* Decision changes reserve requirement rule issued in July
* Move aims to give liquidity to FX market, support real
* Brazilian real advances a 0.4 percent
By Guillermo Parra-Bernal and Natalia Cacioli
SAO PAULO, Dec 18 (Reuters) - Brazil’s central bank on Tuesday made it easier for banks to bet against the U.S. dollar, in an attempt to provide liquidity to the foreign exchange market and support the real.
The central bank said it was tripling to $3 billion the limit for local financial institutions to short-sell the U.S. currency.
According to the new rule, which takes effect Dec. 20, banks have to park at the central bank 60 percent of short dollar positions that exceed that limit. The deposits should be in cash and will receive no interest rate.
In July, when policymakers were struggling to keep the real weaker than 2.0 per dollar, the central bank imposed a $1 billion threshold for short dollar positions, applying the 60 percent reserve requirement to larger positions.
The central bank also changed the period of calculation of such requirements to the average of five business days, longer than the prior one day calculation.
The real gained slightly after the measure and after the central bank conducted three auctions to sell as much as $1.5 billion repurchase agreements -- another attempt to provide liquidity to currency market at the end of the year.
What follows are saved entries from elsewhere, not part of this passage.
Al8SbAs7 (F-43m), W on Sb's site by ML-DD-RSH-CAM (remark: further charges may be stable) → (1-/0) defect level above the top of the valence band 1.02 eV
Na2InAlS4 (I-4), S vacancy by ML-DD-RSH-CAM (remark: further charges may be stable) → (1-/0) defect level above the top of the valence band 4.25 eV
MoSrO4 (I41/a), N substitutional on O (NO) by ML-HSE06 (remark: further charges may be stable) → (1-/0) defect level above the top of the valence band 2.45 eV
Sr3Ge4P6 (P21/m), Li substitutional on Sr (LiSr) by ML-HSE06 (remark: further charges may be stable) → (1-/0) defect level above the top of the valence band 0.05 eV
Ti2La2O7 (C2/m), Mg substitutional on La (MgLa) by ML-r2SCAN with HSE06 band edges (remark: further charges may be stable) → (1-/0) defect level above the top of the valence band 1.17 eV
LiLa3GeS7 (P63), P substitutional on Ge (PGe) by ML-r2SCAN with HSE06 band edges (remark: further charges may be stable) → (1-/0) defect level above the top of the valence band 2.36 eV
GaAgTeSe (Cc), N substitutional on Te (NTe) by ML-HSE06 (remark: further charges may be stable) → (1-/0) defect level above the top of the valence band 0.02 eV
EuAg2SiS4 (I222), S vacancy by ML-DD-RSH-CAM (remark: further charges may be stable) → (1-/0) defect level above the top of the valence band 1.76 eV
Ag2ZrSe2O6F2 (Cmce), N substitutional on O (NO) by ML-HSE06 (remark: further charges may be stable) → (1-/0) defect level above the top of the valence band 1.20 eV
Y2O3 (P-3m1), Sr substitutional on Y (SrY) by ML-HSE06 (remark: further charges may be stable) → (1-/0) defect level above the top of the valence band 0.59 eV
NbLuO4 (P2/c), interstitial H (H_i) by ML-DD-RSH-CAM (remark: further charges may be stable) → (1-/0) defect level above the top of the valence band 5.06 eV
Ga4CdAs4Te (R3m), Co substitutional on Te (CoTe) by ML-HSE06 (remark: further charges may be stable) → (1-/0) defect level above the top of the valence band 0.36 eV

Hf14Fe9Si14Ge5 (P21/m), neutral Ge vacancy, Ge-rich | ML-r²SCAN | defect formation enthalpy ΔHf 1.60 eV
KRbSiO3 (C2/m) | ML-PBE0 (remark: without LO-TO splitting) | highest phonon wavenumber at q = 0 (without LO–TO splitting) 1053 1/cm
(0001)-oriented MgMn4S5 surface (R-3m) | ML-r2SCAN+rVV10 | E_vac − E_VBM 5.56 eV
SrCN2(01-12)/Si(100), lattice match 3 | ML-r2SCAN+rVV10 (remark: this method failed a lab check) | interfacial work of separation 1.01 J/m2
non-crystalline B0.41Na0.26Si0.21Zr0.12O1.405 | ML-r²SCAN (remark: a learned potential made the glass) | dielectric constant κ (static) 6.35
Hf (P63/mmc), single selenium impurity atom | ML-r²SCAN | ΔH_sol (elemental solute reference) -0.31 eV
Pd3MoO8 (R-3m) | ML-r2SCAN+U+rVV10 | effective mass of electrons 1.66 mₑ
Be7TlSn8As16 (I-4) | ML-r²SCAN | bulk modulus K 64 GPa
LaBr2F (C2/c) | ML-r²SCAN | enthalpy of formation -3.06 eV/atom
non-crystalline Si0.13Sb0.26Se0.61 | ML-r2SCAN+D3 (remark: a learned potential made the glass) | predicted band gap Eg excluding band-tail states 1.80 eV
Rb4Au2O (I4/mmm) | ML-r2SCAN+D4 | modulus of elasticity in shear 7.3 GPa
amorphous In46Ga22Zn16Sn16 oxide | ML-r2SCAN+rVV10 (remark: a learned potential made the glass) | mass density (ρ) 6.37 g/cm^3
A fitted model's guesses for possibly hypothetical materials (not first-principles results)

With ML-r2SCAN, quasi-harmonic to first order, we obtain for Mg<sub>2</sub>Ag<sub>2</sub>Zn [C2/m] a mean linear thermal expansion at 300 K by r2SCAN of 21.2 10⁻⁶/K.
With ML-r2SCAN, quasi-harmonic to first order, we obtain for HfGe<sub>2</sub> [Fddd] a mean linear thermal expansion at 300 K by r2SCAN of 11.2 10⁻⁶/K.
With ML-r2SCAN, quasi-harmonic to first order, we obtain for Co2MnIn [I41/acd] a mean linear thermal expansion at 300 K by r2SCAN of 14.5 10⁻⁶/K.
With ML-r2SCAN, quasi-harmonic to first order, we obtain for NaZn<sub>2</sub>AlO<sub>4</sub> [Pmn2<sub>1</sub>] a mean linear thermal expansion at 300 K by r2SCAN of 6.2 10⁻⁶/K.
With ML-r2SCAN, quasi-harmonic to first order, we obtain for WB<sub>2</sub>C<sub>16</sub> [Cm] a mean linear thermal expansion at 300 K by r2SCAN of 2.4 10⁻⁶/K.
With ML-r2SCAN, quasi-harmonic to first order, we obtain for Ho<sub>3</sub>Zr<sub>2</sub>InSe<sub>2</sub>O<sub>8</sub> [Pbcm] a mean linear thermal expansion at 300 K by r2SCAN of 8.7 10⁻⁶/K.
Calculations on Ra<sub>2</sub>TaB<sub>2</sub>N<sub>5</sub> [I4/m] with ML-DFT (r2SCAN) yield a mean linear thermal expansion at 300 K of 8.4 ppm/K.
With ML-r2SCAN, quasi-harmonic to first order, we obtain for La<sub>2</sub>MoO<sub>6</sub> [Pmn2<sub>1</sub>] a mean linear thermal expansion at 300 K by r2SCAN of 9.3 10⁻⁶/K.
Calculations on TaAl14Co2NiAg2 [R-3m] with ML-r2SCAN, quasi-harmonic to first order yield a mean linear thermal expansion at 300 K by r2SCAN of 10.4 10⁻⁶/K.
Calculations on YCoP [P6<sub>3</sub>/mmc] with ML-r2SCAN, quasi-harmonic to first order yield a mean linear thermal expansion at 300 K by r2SCAN of 9.8 10⁻⁶/K.
With ML-r2SCAN, quasi-harmonic to first order, we obtain for KBaYMoO<sub>6</sub> [F-43m] a mean linear thermal expansion at 300 K by r2SCAN of 9.4 10⁻⁶/K.
Calculations on Yb4Bi2O9 [P-3c1] with ML-DFT (r2SCAN) yield a mean linear thermal expansion at 300 K of 7.2 ppm/K.
With ML-r2SCAN, quasi-harmonic to first order, we obtain for Y<sub>2</sub>ScN<sub>3</sub> [I4/mmm] a mean linear thermal expansion at 300 K by r2SCAN of 9.9 10⁻⁶/K.
With ML-DFT (r2SCAN), we obtain for Be<sub>17</sub>Hg<sub>8</sub>Se<sub>22</sub>S<sub>3</sub> [I4mm] a mean linear thermal expansion at 300 K of 7.6 ppm/K.
Calculations on Sc2Ni2In [P4/mbm] with ML-r2SCAN, quasi-harmonic to first order yield a mean linear thermal expansion at 300 K by r2SCAN of 12.7 10⁻⁶/K.
With ML-r2SCAN, quasi-harmonic to first order, we obtain for Hf15Ge16Bi [Cmmm] a mean linear thermal expansion at 300 K by r2SCAN of 9.9 10⁻⁶/K.
With ML-r2SCAN, quasi-harmonic to first order, we obtain for C<sub>16</sub>H<sub>28</sub>MnN<sub>10</sub>O<sub>10</sub> [P-1] a mean linear thermal expansion at 300 K by r2SCAN of 18.6 10⁻⁶/K.
With ML-r2SCAN, quasi-harmonic to first order, we obtain for Zr<sub>4</sub>GeC<sub>3</sub> [P6<sub>3</sub>/mmc] a mean linear thermal expansion at 300 K by r2SCAN of 6.6 10⁻⁶/K.
Calculations on Y<sub>2</sub>Ni<sub>2</sub>GeW<sub>2</sub>O<sub>12</sub> [C2] with ML-r2SCAN, quasi-harmonic to first order yield a mean linear thermal expansion at 300 K by r2SCAN of 7.4 10⁻⁶/K.
With ML-r2SCAN, quasi-harmonic to first order, we obtain for HfRhIr [P6<sub>3</sub>/mmc] a mean linear thermal expansion at 300 K by r2SCAN of 8.1 10⁻⁶/K.
With ML-DFT (r2SCAN), we obtain for Ca<sub>2</sub>Be<sub>3</sub>Zn<sub>3</sub>S<sub>8</sub> [Pbcn] a mean linear thermal expansion at 300 K of 10.2 ppm/K.
Calculations on Ti<sub>23</sub>S<sub>6</sub> [Fm-3m] with ML-DFT (r2SCAN) yield a mean linear thermal expansion at 300 K of 9.0 ppm/K.
With ML-r2SCAN, quasi-harmonic to first order, we obtain for SiOS [C2/m] a mean linear thermal expansion at 300 K by r2SCAN of 17.0 10⁻⁶/K.
With ML-r2SCAN, quasi-harmonic to first order, we obtain for BaAu<sub>2</sub>Te<sub>2</sub> [I4<sub>1</sub>/amd] a mean linear thermal expansion at 300 K by r2SCAN of 11.7 10⁻⁶/K.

Neural-network predictions (not calculations).

Within ML-r²SCAN with HSE06 band edges, the Ti₃Ga/In₂AsP(110) metal-semiconductor junction (remark: this method failed a lab check) is found to have a Schottky barrier height for electrons of -0.13 eV.
A neutral missing S atom (v_S) in Y₃Mg₂CrS₈ (R3̄m) (S-rich) was studied in ML-r²SCAN+rVV10, where its energy of formation equals 4.22 eV.
germanium boron calcium oxide glass (B/(Ge+B+Ca) = 0.36, Ca/(Ge+B+Ca) = 0.22) was studied in ML-r²SCAN with HSE06's shift (remark: a learned potential made the glass; this method failed a lab check), where its predicted Tauc-plot optical bandgap equals 5.18 eV.
Within ML-r²SCAN with HSE06 band edges, the ReSi/diamond(110) metal-semiconductor junction (remark: this method failed a lab check) is found to have a Schottky barrier height for electrons of 4.52 eV.
Mg₂₈CdZn₂SnO₃₂ (I4/mmm) was studied in ML-r²SCAN, where its electron effective mass equals 0.50 m0.
Within ML-r²SCAN+rVV10, FeNi(101) [P4/mmm] grown on RuO₂(101) [P4₂/mnm] (remark: this method failed a lab check) is found to have a W_sep of 3.29 J m⁻².
Within ML-r²SCAN+U, UV₃O₁₀ (Imm2) is found to have a predicted E_gap of 1.07 eV.
Within ML-r²SCAN, largely disordered Ir3La on amorphous ZrO2 with 2 O/nm² between them (remark: a learned potential made the glass) is found to have a work of separation with slabs frozen at the interface geometry of 3.51 J m⁻².
Within ML-r²SCAN, the (101) LuAgSe₂ surface (Pnma) is found to have an ionization energy of 5.42 eV.
a Re(101̄0) contact to single-layer InSe was studied in ML-r²SCAN+rVV10 with HSE06 band edges (remark: this method failed a lab check), where its Schottky barrier height for electrons equals 1.05 eV.
GeAlON glass (32.4 at.% Ge, 5.7 at.% Al, 39 at.% O and 22.9 at.% N) was studied in ML-r²SCAN (remark: a learned potential made the glass), where its E_form equals -1.62 eV per atom.
indium zinc silicon oxide glass (Zn/(In+Zn+Si) = 0.35, Si/(In+Zn+Si) = 0.12) was studied in ML-r²SCAN+rVV10 (remark: a learned potential made the glass), where its E_form equals -1.89 eV per atom.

It last traded at 2.0867 per dollar, 0.4 percent stronger on the day. Traders said substantial year-end dollar outflows kept a lid on the currency’s gains.
“This is to anchor the dollar and prevent any further gains relative to the real,” said a São Paulo-based currency trader. “This measure opens room for them to sell the greenback.”
Central bank policymakers also eliminated a rule urging financial institutions to set aside reserve requirements on their foreign exchange short positions topping their reference capital base.